11 March. Yesterday unendurable. Why doesn’t everyone join in the evening meal? That would really be so beautiful.
The reciter, Reichmann, landed in the lunatic asylum the day after our conversation.
Today burned many old, disgusting papers.
W., Baron von Biedermann, Gespräche mit Goethe. The way the daughters of the Leipzig copperplate-engraver, Stock, comb his hair, 1767.
The way, in 1772, Kestner found him lying in the grass in Garbenheim and the way he ‘was conversing with several people who were standing around, an Epicurean philosopher (v. Gone, a great genius), a Stoic philosopher (v.
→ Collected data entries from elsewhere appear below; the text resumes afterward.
Calculated properties

hexagonal tantalum(III) nitride (P-62m, #189), (10-10)-oriented surface, t_film = 16.5 Å by PBEsol -> surface energy 3.01 J/m²
tetragonal SiVZr (P4/nmm, #129), (0 0 1)-oriented surface, t_film = 14.5 Å by PET-OMat-S (machine-learned potential) -> surface energy 1.64 J/m²
monoclinic C3NbTa2 (C2/m, #12), (1 0 0)-oriented surface, t_film = 6.7 Å by PBEsol -> surface energy 1.83 J/m²
tetragonal Ru2TaTi (P4/mmm, #123), (1 1 0)-oriented surface, t_film = 6.5 Å by PBEsol -> surface energy 2.60 J/m²
tetragonal AgInNi (I4mm, #107), (1 0 0)-oriented surface, t_film = 9.4 Å by LDA -> surface energy 1.52 J/m²
marcasite FeTe2 (Pnnm), (001) surface, 5.8 Å film by PBEsol (remark: doubtful: it includes the strain energy of another functional's geometry) -> surface energy 1.18 J/m²
orthorhombic As2OSi2 (Cmc21, #36), (0 1 0)-oriented surface, t_film = 12.6 Å by PBE (remark: doubtful: it includes the strain energy of another functional's geometry) -> surface energy 0.61 J/m²
monoclinic AgAl3Cu2 (C2, #5), (1 0 0)-oriented surface, t_film = 9.1 Å by EAM (force field) -> surface energy 1.16 J/m²
CaMgS2 (R-3m), (10-10) surface, 6.7 Å film by LDA -> surface energy 1.25 J/m²
4H-zinc(II) sulfide, (11-20)-oriented surface, t_film = 7.6 Å by PET-MAD-S 1.6+D3(BJ) (machine-learned potential) -> surface energy 0.67 J/m²
tetragonal cobalt disilicide (P4/mmm, #123), (1 1 0)-oriented surface, t_film = 7.6 Å by PBEsol -> surface energy 1.35 J/m²
trigonal As2Ga2InSb (P3m1, #156), (11-20)-oriented surface, t_film = 6.3 Å by LDA (remark: doubtful: it includes the strain energy of another functional's geometry) -> surface energy 0.68 J/m²
orthorhombic O3PdSr2 (Immm, #71), (0 0 1)-oriented surface, t_film = 19.1 Å by rev-vdW-DF2 -> surface energy 0.82 J/m²
monoclinic AsNbP (C2/m, #12), (1 0 0)-oriented surface, t_film = 16.1 Å by r2SCAN (remark: doubtful: it includes the strain energy of another functional's geometry) -> surface energy 1.61 J/m²
tetragonal AlCu (P4/mmm, #123), (1 1 0)-oriented surface, t_film = 5.9 Å by PBE (remark: doubtful: it includes the strain energy of another functional's geometry) -> surface energy 1.07 J/m²
SiC (C2/m), (100) surface, 14.9 Å film by r²SCAN+D3(BJ) -> surface energy 1.66 J/m² [measured: SiC (hexagonal, P63mc): mean surface energy = 3 J/m²]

First-principles data

Task: estimate the r²SCAN result for Cu2Ga2Te3S in C2 (remark: no self-trapped carrier was found).
Answer: self-trapped hole (STH) binding energy 0.00 eV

Simulation summary

formula; case; functional; remark; E − E(F on surface) [eV]
subsurface F_i in CoSi2(111) (Si termination); F coverage 10.1 atoms/nm² (5 per cell), most weakly bound atom at its most stable subsurface site within 2.58 Å of the surface, the rest staying adsorbed; rev-vdW-DF2; "this method missed its lab check on pure metals; the thin clean slab is slightly more stable with its upper planes slid; a whole plane shifted sideways, so it may depend on the slab's size; metastable, as a structure with a displaced host atom lies lower"; 3.42
atomic fluorine occupying a subsurface interstice of nickel/silicon-terminated NiSi(111); axes b < a < c, the most weakly bound atom of an adsorbed layer of 10.4 F atoms/nm² (8 per cell), with the others left on the surface, most stable site up to 2.15 Å deep; rev-vdW-DF2; "this method missed its lab check on pure metals; metastable, as a structure with another adatom moved lies lower; reference state: metastable, as a structure with a displaced host atom lies lower"; 3.11
subsurface interstitial F under the Al/Ni-terminated NiAl(110) surface; 1.4 F atoms/nm², most stable site up to 2.15 Å deep; RPBE on rescaled rev-vdW-DF2 geometries; "the same calculation in rev-vdW-DF2 missed its lab check on pure metals; reference state: has an imaginary mode, so a lower structure may lie near"; 3.48
atomic fluorine occupying a subsurface interstice of aluminum/scandium-terminated Al3Sc(111); F adlayer at 4.6 at./nm² (4 at./cell), most weakly held atom buried at its energetically preferred site 2.15–4.3 Å down, rest of the layer still on the surface; r2SCAN+rVV10 on rescaled rev-vdW-DF2 geometries; the same calculation in rev-vdW-DF2 missed its lab check on pure metals; 2.46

Kielmansegg) and a cross between the two (Dr König), and he really enjoyed himself’.
With Seidel [Goethe’s valet] in 1783: ‘Once he rang in the middle of the night, and when I came into his room he had rolled his iron trundle bed from the farthest end of the room up to the window and was watching the sky. “Haven’t you seen anything in the sky?” he asked me, and when I denied this, “Then just run to the guardroom and ask the sentry whether he saw anything.” I ran there; but the sentry had seen nothing, which I reported to my master, who was still lying in the same position fixedly regarding the sky. “Listen,” he then said to me, “this is an important moment. Either we are having an earthquake at this very instant or we shall have one.” And now I had to sit down on his bed and he showed me what signs had led him to this conclusion.’ (Messina earthquake.)
A geological walk with von Trebra (September 1783) through underbrush and rocks. Goethe in front To Herder’s wife in 1788. Among other things he said also that before he left Rome he cried like a child every day for fourteen days. The way Herder’s wife watched him in order to report everything to her husband in Italy. Goethe shows great concern for Herder in the presence of his wife.
14 September, 1794, from eleven-thirty, when Schiller got dressed, until eleven o’clock, Goethe spent the time without interruption in literary consultation with Schiller, and often so.